| Exercise instructions |
Would you print the material exactly, starting at its first line and ending at the line holding "r²SCAN gives Ba$_2$H$_3$I"?

►

Calculated properties

r²SCAN gives SrCoSbO$_5$ (P2$_1$/c) a net magnetization of 0.00 μB per atom.
r²SCAN gives La$_4$In(121) surface (I4/m) a surface formation energy of 0.75 J/m².
r²SCAN+rVV10 gives Rb3ErF6 (Fm-3m) a ΔH$_f$ of -3.56 eV atom⁻¹.
r²SCAN+rVV10 predicts that Tl$_8$S$_3$I$_2$(110) surface (C2/m) has a surface formation energy of 0.23 J/m².
r²SCAN predicts that Mn$_6$CoRu (P4/mmm) has a D$_{calc}$ of 7.51 g cm⁻³, an energy above the lowest-energy combination of other phases of 29 meV/atom, an atomisation energy per atom of 3.93 eV atom⁻¹ and a total density of states (TDOS) at E$_F$ of 0.42 per eV per atom.
r²SCAN gives Ba$_2$H$_3$I (P$\bar{3}$m1) a ΔH$_f$ of -1.06 eV atom⁻¹.
r²SCAN gives La3Pd4Zn4 (Immm) a D$_{calc}$ of 8.14 g cm⁻³, an energy above the lowest-energy combination of other phases of -10 meV/atom, an atomisation energy per atom of 3.82 eV atom⁻¹ and a total density of states (TDOS) at E$_F$ of 0.49 per eV per atom.
the RPA on a second structure type (on r²SCAN's orbitals) gives half-Heusler ZrPtPb a RPA relative energy of the ZrBeSi-type structure of 264 meV/atom and an unsigned energy difference vs. the ZrBeSi-type structure (RPA) of 264 meV/atom.
r²SCAN predicts that the (111) surface of rock-salt MnTe (Fm-3m) has a surface formation energy of 0.32 J/m².
r²SCAN gives Ag$_2$AlBS$_4$ (I$\bar{4}$) a D$_{calc}$ of 4.25 g cm⁻³, an energy above the lowest-energy combination of other phases of 28 meV/atom and an atomisation energy per atom of 4.03 eV atom⁻¹.
r²SCAN+U predicts that Li2Ni3F8 (C2/m) has a shear modulus of 23 GPa and a Young's modulus (Y) of 62 GPa.
Experimentally, P4S5 (P21/m) has a volume of 23.20 Å³/atom (diffraction). r²SCAN+D4 gives P4S5 (P21/m) a V/N of 23.2 Å³/atom.
r²SCAN gives Nb$_3$In$_2$C (P4$_1$32) a D$_{calc}$ of 8.79 g cm⁻³, an energy above the lowest-energy combination of other phases of 116 meV/atom, an atomisation energy per atom of 5.56 eV atom⁻¹ and a total density of states (TDOS) at E$_F$ of 0.31 per eV per atom.
In experiments on CaMoO3 (Pnma), the volume is 11.84 Å³/atom (diffraction). r²SCAN+U+rVV10 gives CaMoO3 (Pnma) a V/N of 11.9 Å³/atom.
r²SCAN gives Y$_{12}$Al$_3$O$_5$ (Ia$\bar{3}$d) (remark: the magnetic order is undecided) a net magnetization of 0.12 μB per atom.
HSE gives Li$_2$SnCl$_6$ (P$\bar{3}$1m) a calculated band-gap energy of 3.40 eV.
r²SCAN+U gives La$_3$AlO$_6$ (Cmc2$_1$) a shear modulus of 49 GPa and a Young's modulus (Y) of 130 GPa.
DFT (r²SCAN+U) predicts that Sr3Fe2O5 (Immm) (start: r²SCAN+U) has a Hubbard-corrected r2SCAN band gap underlying one-shot GW of 1.35 eV.
r²SCAN predicts that SrRh$_2$H$_7$ (Cmmm) has a D$_{calc}$ of 5.66 g cm⁻³, an energy above the lowest-energy combination of other phases of 14 meV/atom, an atomisation energy per atom of 3.27 eV atom⁻¹ and a total density of states (TDOS) at E$_F$ of 0.07 per eV per atom.
Experimentally, LiMnVO4 (Cmcm) has a volume of 11.45 Å³/atom (297 K, diffraction). r²SCAN+U gives LiMnVO$_4$ (Cmcm) a V/N of 11.3 Å³/atom.
r²SCAN predicts that LaCoSi$_3$ (I4mm) has a D$_{calc}$ of 5.60 g cm⁻³, an energy above the lowest-energy combination of other phases of -5 meV/atom, an atomisation energy per atom of 5.15 eV atom⁻¹ and a total density of states (TDOS) at E$_F$ of 0.37 per eV per atom.
r²SCAN+U gives NiAsO$_3$ (R3) a maximum local magnetic moment of 1.70 μ_B, a spontaneous magnetization of 0.00 T and an E(lowest non-FM order) − E(FM) of -1 meV per magnetic atom.
r²SCAN predicts that MgZr(BO3)2 (R-3) has a ΔH$_f$ of -3.04 eV atom⁻¹.
r²SCAN gives the (01-12) face of NdCo12B6 (R-3m) a work function φ of 4.66 eV.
DFT results

crystal	space group	theory	result
Ag2HgGeSe2S2	C2	r²SCAN+rVV10	calculated least direct gap 0.51 eV
LaZr₃N₅	P2/m, no. 10	hybrid DFT (HSE06)	calculated least direct gap 0.37 eV; calculated band gap with spin-orbit coupling 0.36 eV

We ran r2SCAN+rVV10 on the point defect B_i in Hf2Te3 (R-3, no. 148) and found that its binding energy Eb of one inserted B atom is -1.58 eV, its change in cell volume induced by one extra boron atom is 13.8 Å3 and its net spin moment change of the simulation cell after inserting one boron atom is 0.00 μB.

We ran r²SCAN on interstitial B in Cu7Ag (Pmmm) and found that its binding energy Eb of one inserted B atom is -1.48 eV, its change in cell volume induced by one extra boron atom is 9.7 Å3 and its net spin moment change of the simulation cell after inserting one boron atom is 0.00 μB.

When the point defect B_i in HoY3Fe4Ge8O28 (P1, no. 1) is calculated with r2SCAN+U (remark: with the framework broken), the binding energy Eb of one inserted B atom is 1.70 eV.

When the point defect B_i in NiPt3Si4 (P2_1/m, no. 11) is calculated with r²SCAN, the binding energy Eb of one inserted B atom is -2.00 eV, the change in cell volume induced by one extra boron atom is 10.1 Å3 and the net spin moment change of the simulation cell after inserting one boron atom is 0.00 μB.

{"compound": "second transition state in the aqueous cleavage of the Si-Cl bond of SiH(SiH3)2-Cl (a cluster model of silicon after a halogen's etch) by water", "system": "3 further explicit waters, in pure water, associative path; at this point: Si-Cl breaks and H transfer", "method": "B3LYP-D4/C-PCM", "Si(central)–Cl(leaving) bond length [Å]": 2.708, "imaginary frequency (absolute value) [cm^-1]": 562}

First-principles data

intermetallic La3PtCu3 [Imm2, #44] was studied in DFT (r2SCAN), where its abs. cross section per particle volume (small sphere in water, 400–700 nm) equals 22 μm²/μm³ and its abs. cross section per particle volume (small sphere in water, 700–1350 nm) equals 5.4 μm²/μm³.

calcium nitride (Ca2N) [Fd-3m, #227] was studied in DFT (r2SCAN), where its abs. cross section per particle volume (small sphere in water, 400–700 nm) equals 12 μm²/μm³ and its abs. cross section per particle volume (small sphere in water, 700–1350 nm) equals 18 μm²/μm³.

Within DFT (r2SCAN), La3Cu4Ga7 [C2/m] is found to have an abs. cross section per particle volume (small sphere in water, 400–700 nm) of 15 μm²/μm³ and an abs. cross section per particle volume (small sphere in water, 700–1350 nm) of 4.1 μm²/μm³.

Within DFT (r2SCAN), intermetallic Mg6IrAg2 [P-3m1, #164] is found to have an abs. cross section per particle volume (small sphere in water, 400–700 nm) of 15 μm²/μm³ and an abs. cross section per particle volume (small sphere in water, 700–1350 nm) of 3.8 μm²/μm³.

KSbO3-type Ir3La3O11 was studied in DFT (r2SCAN), where its abs. cross section per particle volume (small sphere in water, 400–700 nm) equals 4.4 μm²/μm³ and its abs. cross section per particle volume (small sphere in water, 700–1350 nm) equals 11 μm²/μm³.

intermetallic Ag4Al3 [C2/m, #12] was studied in DFT (r2SCAN), where its abs. cross section per particle volume (small sphere in water, 400–700 nm) equals 12 μm²/μm³ and its abs. cross section per particle volume (small sphere in water, 700–1350 nm) equals 2.6 μm²/μm³.

intermetallic Nb2Ru3Pd3 [Pmmm, #47] was studied in DFT (r2SCAN), where its abs. cross section per particle volume (small sphere in water, 400–700 nm) equals 7.2 μm²/μm³ and its abs. cross section per particle volume (small sphere in water, 700–1350 nm) equals 2.7 μm²/μm³.

GePt5Sb [P4/mmm, #123] was studied in DFT (r2SCAN), where its abs. cross section per particle volume (small sphere in water, 400–700 nm) equals 11 μm²/μm³ and its abs. cross section per particle volume (small sphere in water, 700–1350 nm) equals 3.5 μm²/μm³.

lanthanum ruthenium platinum germanide (La2RuPt3Ge4) [P-4m2, #115] was studied in DFT (r2SCAN), where its abs. cross section per particle volume (small sphere in water, 400–700 nm) equals 17 μm²/μm³ and its abs. cross section per particle volume (small sphere in water, 700–1350 nm) equals 5.7 μm²/μm³.

Within DFT (r2SCAN), Sr2Ru2Ge2C [C2/m] is found to have an abs. cross section per particle volume (small sphere in water, 400–700 nm) of 16 μm²/μm³ and an abs. cross section per particle volume (small sphere in water, 700–1350 nm) of 7.5 μm²/μm³.

Within DFT (r2SCAN), Zr2Pd3Au2 [C2/m] is found to have an abs. cross section per particle volume (small sphere in water, 400–700 nm) of 10 μm²/μm³ and an abs. cross section per particle volume (small sphere in water, 700–1350 nm) of 4.1 μm²/μm³.

K3NaOs2O9 [P63/mmc] was studied in DFT (r2SCAN), where its abs. cross section per particle volume (small sphere in water, 400–700 nm) equals 3.0 μm²/μm³ and its abs. cross section per particle volume (small sphere in water, 700–1350 nm) equals 8.4 μm²/μm³.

Calculated properties

| Formula | Space group | Case | Method | Surface energy σ [J/m^2] |
|---|---|---|---|---|
| PdCaBN(100) slab | P4/nmm, tetragonal | t_film = 16.8 Å | PET-MAD-S 1.6 (machine-learned potential) | 1.32 |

Computed values

DFT-r2SCAN predicts that CaRhN [P4$_{2}$/mmc] has a resistivity at 300 K of 11.6 μΩ cm.
DFT-r2SCAN predicts that BaPt$_{2}$Al$_{2}$ [I4/mmm] has a resistivity at 300 K of 15.0 μΩ cm.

◄

| Result for this task |
Calculated properties

r²SCAN gives SrCoSbO$_5$ (P2$_1$/c) a net magnetization of 0.00 μB per atom.
r²SCAN gives La$_4$In(121) surface (I4/m) a surface formation energy of 0.75 J/m².
r²SCAN+rVV10 gives Rb3ErF6 (Fm-3m) a ΔH$_f$ of -3.56 eV atom⁻¹.
r²SCAN+rVV10 predicts that Tl$_8$S$_3$I$_2$(110) surface (C2/m) has a surface formation energy of 0.23 J/m².
r²SCAN predicts that Mn$_6$CoRu (P4/mmm) has a D$_{calc}$ of 7.51 g cm⁻³, an energy above the lowest-energy combination of other phases of 29 meV/atom, an atomisation energy per atom of 3.93 eV atom⁻¹ and a total density of states (TDOS) at E$_F$ of 0.42 per eV per atom.
r²SCAN gives Ba$_2$H$_3$I (P$\bar{3}$m1) a ΔH$_f$ of -1.06 eV atom⁻¹.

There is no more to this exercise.